Saturday 14 January 2012

Help coming in March for underwater Phoenix-area homeowners

By Catherine Reagor
A long-awaited federal program will soon allow more Phoenix-area homeowners to refinance their mortgages and lower their payments in spite of owing far more than their homes are now worth.
The expansion of the Home Affordable Refinancing Plan will allow for new home loans in March, according to new details from the U.S. Department of Housing and Urban Development, and homeowners are already lining up to apply.
President Barack Obama announced the plan in October, and borrowers have awaited the details since.
The program targets homeowners who bought during the housing boom and have been unable to refinance up until now because their homes are no longer worth enough to secure a new mortgage through traditional refinancing.
An earlier version of HARP allowed homeowners with mortgages backed by two federal loan agencies to refinance, but only if their new loans were no more than 125 percent of their home's current value. In metro Phoenix, where values have plunged by more than half since the market's peak in 2006, that limit left many borrowers out.
The update to the program, which lenders refer to as HARP 2.0, lifts that loan-to-value restriction completely.
The goal is to help homeowners save money and fend off foreclosures by lowering payments.
For a typical $250,000 mortgage, a switch from a 6 percent rate to current rates of about 4 percent would cut the monthly payment by about $300.
Matt Oliver of Peoria-based Lund Mortgage said despite the delay, some bigger banks have already refinanced borrowers deeply underwater and are now holding the loans, waiting to turn them over to the federal mortgage agencies Fannie Mae and Freddie Mac.
Albert Hasson was able to get his bank, Flagstar, to approve a refinance on his Phoenix-area home in late December even though the refinancing program was stalled at the time.
"The expanded HARP program is only semistalled," Hasson said.
He said other homeowners should call their servicers now to see if they can be approved early.

To qualify

The expanded refinancing program is available only to those with mortgages backed by Fannie Mae and Freddie Mac, but the two entities back more than half of all mortgages.
Eligible homeowners can have missed only one payment in the past year and must still bring in enough monthly income to afford their lower payment.
Some borrowers will be required to show proof they have the income to pay the lower mortgage payments, but the guidelines aren't clear on who will be required to do this.
HUD Secretary Shaun Donovan told The Arizona Republic in October that part of the goal of expanding the refinancing program is to reward homeowners who have continued to pay their mortgages despite huge drops in their home's values and potentially prevent more homeowners from walking away. Estimates show nearly half of Arizona's mortgage holders are underwater.
The previous HARP plan, which allowed homeowners to refinance if their loan-to-value ratio was 125 percent or lower, had the same intent.
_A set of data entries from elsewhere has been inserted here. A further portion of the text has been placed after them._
Te -2.087 -12.881 -10.282
Te -1.917 -17.429 -10.164
Te -6.866 -17.114 -10.133
Al 2.146 -19.426 -8.914
Al -2.122 -15.082 -8.86
Al 6.606 -15.108 -8.924
Al 2.112 -10.825 -8.849
Te -4.427 -15.131 -7.726
Te 4.324 -15.091 -7.725
Te -4.332 -10.8 -7.714
Te 4.417 -10.767 -7.715
Te -0.116 -19.415 -7.46
Te -0.154 -10.799 -7.454
Te 0.109 -6.477 -7.473
Te 0.137 -15.119 -7.441
Mg 4.382 -17.258 -6.054
Mg -4.375 -17.261 -5.989
Mg -4.397 -12.962 -6.041
Mg 4.375 -12.936 -6.036
Al -0.007 -17.276 -5.853
Al -0.007 -12.951 -5.861
Al 0.02 -8.631 -5.876
Al -0.015 -4.327 -5.87
Te -2.102 -8.513 -4.362
Te 2.127 -17.374 -4.345
Te -2.102 -17.17 -4.317
Te -2.131 -13.042 -4.331
Te 6.628 -13.045 -4.331
Te -6.656 -12.875 -4.342
Te 2.108 -12.832 -4.326
Te 2.109 -8.743 -4.326
Al -2.048 -10.764 -3.051
Al 2.066 -15.115 -3.045
Al 6.617 -10.789 -2.965
Al 2.128 -6.49 -2.976
Te -4.433 -10.877 -1.853
Te -4.285 -6.396 -1.866
Te 4.33 -10.819 -1.759
Te 4.407 -6.448 -1.754
Te -0.113 -15.106 -1.521
Te 0.122 -10.794 -1.519
Te -0.126 -6.471 -1.518
Te 0.12 -2.165 -1.514
Mg 4.366 -8.636 -0.076
Te -4.392 -8.635 -0.032

Te in place of one Mg atom (Al16Mg7Te33, charge +1, atomic moments summing to 0.6 μB), relaxed in r2SCAN+rVV10:
56
Lattice="8.7584 -8.6327 0 -8.7584 -8.6327 0 0 -8.6327 -11.9142" pbc="T T T"
Mg -4.341 -12.916 -11.898
Al 0.027 -21.581 -11.822
Al 0.007 -17.253 -11.796
Al 0.018 -12.949 -11.815
Al -0.054 -8.639 -11.761
Te 2.128 -21.679 -10.28
Te -2.076 -21.478 -10.286
Te -2.1 -17.41 -10.268
Te 6.572 -17.354 -10.291
Te 2.108 -17.171 -10.263
Te 2.134 -12.999 -10.293
Te -2.074 -12.891 -10.264
Te -6.876 -17.082 -9.993
Al 2.151 -19.425 -8.903
Al -2.123 -15.149 -8.905
Al 6.595 -15.107 -8.924
Al 2.126 -10.813 -8.836
Te -4.398 -15.117 -7.686
Te 4.333 -15.089 -7.686
Te -4.335 -10.8 -7.684
Te 4.429 -10.78 -7.686
Te -0.117 -19.412 -7.465
Te 0.138 -15.139 -7.468
Te -0.153 -10.811 -7.468
Te 0.09 -6.461 -7.47
Mg -4.349 -17.261 -5.98
Mg 4.401 -17.261 -6.021
Mg -4.391 -12.956 -5.997
Mg 4.38 -12.932 -5.998
Al 0.014 -17.274 -5.858
Al -0.007 -12.974 -5.902
Al 0.031 -8.637 -5.896
Al -0.034 -4.322 -5.88
Te 2.086 -12.804 -4.356
Te -2.065 -8.529 -4.353
Te 2.136 -17.344 -4.332
Te -2.075 -17.167 -4.305
Te -2.091 -13.061 -4.34
Te 6.64 -13.035 -4.306
Te -6.686 -12.874 -4.35
Te 2.118 -8.727 -4.341
Al -1.967 -10.793 -3.05
Al 2.11 -15.063 -3.046
Al 2.113 -6.481 -2.971
Al 6.648 -10.777 -2.938
Te -4.344 -11.002 -1.983
Te -4.241 -6.339 -1.937
Te 4.394 -6.471 -1.754
Te 4.352 -10.819 -1.749
Te -0.052 -15.121 -1.476
Te 0.172 -10.778 -1.482
Te -0.119 -6.473 -1.487
Te 0.143 -2.141 -1.468
Te -4.868 -8.658 -0.386
Mg 4.329 -8.638 -0.073
Mg 4.414 -4.36 -0.003

Mg in place of one Te atom (Al16Mg9Te31, charge +2), relaxed in r2SCAN+rVV10:
56
Lattice="8.7584 -8.6327 0 -8.7584 -8.6327 0 0 -8.6327 -11.9142" pbc="T T T"
Al -0.005 -17.226 -11.882
Al -0.004 -12.991 -11.878
Al -0.045 -21.53 -11.796
Mg 4.311 -17.408 -11.798
Mg 4.299 -12.85 -11.839
Al -0.036 -8.685 -11.793
Te 2.044 -21.647 -10.264
Te -2.162 -21.531 -10.296
Te -2.103 -17.355 -10.349
Te 6.616 -17.318 -10.278
Te -6.708 -17.203 -10.255
Te 2.037 -17.129 -10.261
Te 2.042 -13.089 -10.264
Te -2.103 -12.864 -10.348
Al -2.166 -15.11 -8.978
Al 2.085 -19.393 -8.891
Al 2.094 -10.827 -8.889
Al 6.592 -15.103 -8.829
Te -4.446 -15.107 -7.776
Te 4.407 -10.835 -7.75
Te -4.359 -10.747 -7.756
Te 4.298 -15.107 -7.662
Te 0.074 -15.111 -7.473
Te -0.154 -19.435 -7.4
Te -0.145 -10.78 -7.397
Te 0.104 -6.473 -7.408
Mg -4.516 -12.924 -6.142
Mg 4.242 -8.656 -6.14
Mg 4.368 -17.276 -5.983
Mg 4.367 -12.94 -5.98
Al 0.001 -17.238 -5.881
Al 0.006 -12.981 -5.883
Al 0.021 -8.605 -5.774
Al 0.017 -4.343 -5.773
Te -2.221 -17.267 -4.414
Te -2.219 -12.947 -4.42
Te 2.058 -17.365 -4.312
Te 6.631 -13.074 -4.277
Te -6.581 -12.875 -4.283
Te 2.058 -12.85 -4.307
Te 2.18 -8.699 -4.28
Te -2.124 -8.512 -4.28
Al 2.086 -15.109 -2.996
Al 6.589 -10.846 -2.913
Al -2.172 -10.739 -2.915
Al 2.64 -6.468 -2.841
Mg -3.014 -15.105 -2.691
Te -4.479 -10.853 -1.754
Te 4.28 -10.73 -1.755
Te -4.455 -6.476 -1.689
Te 0.205 -6.475 -1.582
Te -0.199 -15.109 -1.466
Te 0.089 -10.797 -1.518
Te 0.09 -2.155 -1.513
Mg 4.316 -12.92 -0.023
Mg -4.442 -8.666 -0.021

But it helped few metro Phoenix homeowners because home values in the region have plummeted 60 percent during the crash.
While the program will be expanded, some borrowers aren't eligible.
Kim Baker has been in her Phoenix home for more than five years and owes at least 40 percent more on her mortgage than what her house is worth. She can't refinance to reduce her 6.5 percent interest rate because her loan isn't backed by Fannie or Freddie. She wants the federal government to give lenders an incentive to help homeowners like her, too.
"Otherwise, we're stuck," she said. "Can't sell, can't re-fi, can't lower our payment, can't move to a cheaper house down the street. We didn't want to walk away or foreclose. So we keep paying every month hoping the economy turns around and maybe in several years we'll break even."

New guidelines

Much of the delay introducing the expanded refinancing program has been because of slow negotiations with lenders, and it is still not clear if the nation's biggest banks will participate, market watchers say.
The government struggled to get big lenders to cooperate with another program, a loan-modification plan that would reduce payments for struggling homeowners.
It's likely to take lenders a few months to implement the expanded refinancing program, so it may not be clear until summer whether the program will be more successful.
Government officials say it has taken longer than expected to work out details with lenders on the expanded refinancing plan. The federal government has several hurdles to overcome with lenders and the mortgage market to make the new program work.
Currently, most loans are bundled together as securities and resold to investors, who make money off homeowner interest payments.
But the market doesn't currently deal with loans that are intentionally issued on homes that are worth less than the amount of the loan. It's not clear yet whether the federal government will create new securities to sell to investors or add a portfolio to hold the loans in.
The federal government also has to negotiate with lenders holding second mortgages on a home so they won't stall or stop the new refinancing program. Under the program, those lenders can get a small settlement when the loan is refinanced.
The expanded HARP program also now is open to investor-owned properties.
Homeowners can check to see if their loan is backed by Fannie or Freddie at makinghomeaffordable.gov.
Jay Luber, president of Galaxy Lending, said it appears the new HARP will reduce rates, fees and the terms of a loan, ultimately providing a more affordable and less risky mortgage.